WWII-era planes gives family chance to connect, remember

MOFFETT FIELD, CA

When a B-17 landed at Moffett Field this week, the sights and sounds and smells of it brought back a lot of memories. Roy Delpier's sons, Dennis and Terry, had counted on that.

"There were a lot of heroes out of the 40s, and my father was one of them," Dennis said.

Roy is 91, an age when nothing comes easy, except maybe the urge to let up, a bit.

Before running the admissions office at San Jose State University, Roy spent 20 years in the Air Force.

He flew 24 missions, piloting a B-17s over Germany in World War II.

Roy named his plane Ruthless, after the new bride he missed back home in the states.

"Well, we hoped to be ruthless in a vicious sense, but I was ruthless without my wife, her name was Ruth," Roy said.

The three World War II planes that flew into Moffett this week are part of a see, touch and walk through moving museum. The Collings Foundation has put the planes on display for 30 years as a way of honoring history and the men who made it.

"I don't know how much longer we will have him; to capture this moment in the plane again with him and our remaining family is just important," Terry said.

The flight would last 30 minutes, but it carried Roy and his sons 65 years into a family's mostly unspoken lore.
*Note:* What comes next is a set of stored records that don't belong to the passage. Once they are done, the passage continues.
1. lithium scandium zirconium nitride LiSc5Zr3N9 in Cm, No. 8: DFT-r2SCAN bulk modulus 211 GPa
Simulation summary

formula & space group & functional & remark & net magnetization [μ_B/atom] \\
\hline
Cu7 Ge1 Hf1 Mo3 O20 & No. 1 & HSE06 & the magnetic order is undecided & 0.2 \\
Ge2 S1 Se3 & No. 5 & r²SCAN+rVV10 & - & 0.0 \\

Calculated properties

trigonal AuLaO8SSe (P3m1)
functional: SevenNet-l3i5 (machine-learned potential)
formation energy: -1.34 eV per atom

Computed values

The Ti_{Zr} defect (9-fold site) in Zr3Ga5 [Cmcm, no. 63] (on 1 of 12 sublattice sites) was studied in hybrid DFT (HSE06), where its substitution energy equals 0.57 eV.

Within DFT (r2SCAN), Cu substituting for Ir in BaIr2 [P4332] (1 in 16) is found to have a substitution energy of 1.30 eV.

formula  space group  case  functional  remark  ionization potential [eV]  expt.
orthorhombic tridymite (silicon(IV) oxide)  C2221, orthorhombic  (110) surface, slab thickness = 8.7 Å  DFT-LDA  -  8.35  SiO2 (amorphous): ionisation energy 9.4 eV
BiSbBr6  C2  sheet, 2 layers  r2SCAN+D3(BJ)  -  6.91  -
CaBiS2F  P4/nmm  sheet, 2 layers  PBE+D3(BJ)  -  4.94  -
Sn2GeSeTe2  P3m1  (11-20) surface, 8.5 Å film  HSE06@PBE  -  4.73  -
(010)-oriented GeSiO4 surface  Pc, monoclinic  slab thickness = 21.4 Å  HSE06@PBE  -  9.45  -
(110)-oriented chalcopyrite cadmium tin diarsenide surface  -  slab thickness = 8.6 Å  HSE06 hybrid DFT  -  5.30  -
(11-20)-oriented HfSiC2 surface  P3m1, trigonal  slab thickness = 5.0 Å  DFT (PBEsol)  -  3.73  -
(100)-oriented ferroelectric orthorhombic hafnium(IV) oxide surface  -  slab thickness = 7.8 Å  r2SCAN meta-GGA  -  7.46  -
(100)-oriented InAlO3 surface  C2/m, monoclinic  slab thickness = 6.3 Å  DFT (PBE)  -  6.73  -
(10-10)-oriented 2H-carborundum surface  -  film thickness: 8.0 Å, termination: H  DFT (PBE)  -  4.98  -
(010)-oriented Ga3NPAs surface  Cm, monoclinic  slab thickness = 5.5 Å  r2SCAN+D3(BJ)  -  5.49  -
(100)-oriented CdZn4SSe4 surface  Imm2, orthorhombic  slab thickness = 6.1 Å  PBE+D3  -  5.82  -
SnSb2Te4  R-3m, rhombohedral  two-dimensional (2D) nanosheet, number of layers: 2  HSE06 hybrid DFT  -  4.86  -
(001)-oriented alpha-magnesium dihydride surface  P42/mnm, tetragonal  slab thickness = 9.0 Å  r2SCAN meta-GGA  -  5.76  -
wurtzite ZnSe  P63mc  (11-20) surface, 4.0 Å film  r2SCAN meta-GGA  -  6.27  ZnSe (phase not stated): ionisation energy 6.82 eV (photothreshold)
NiIBr  -  two-dimensional (2D) nanosheet  DFT (PBE)  doubtful  5.00  -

Roy could easily have been one of the 30,000 Americans who died in B-17s during World War II.

But for all the fun they had up here, there was one irony in the back of Roy's mind; the fact that, having flown ruthless 24 times during the war, Roy was ruthless again, and in the most permanent sense. She passed away six years ago.

"I'm sentimental about my marriage," Roy said.

But Roy did not linger there, for long.

When the flight ended, he posed for maybe his last picture, ever, with a B-17. It shows a father and two sons connecting on the day when a life and a family history came full circle.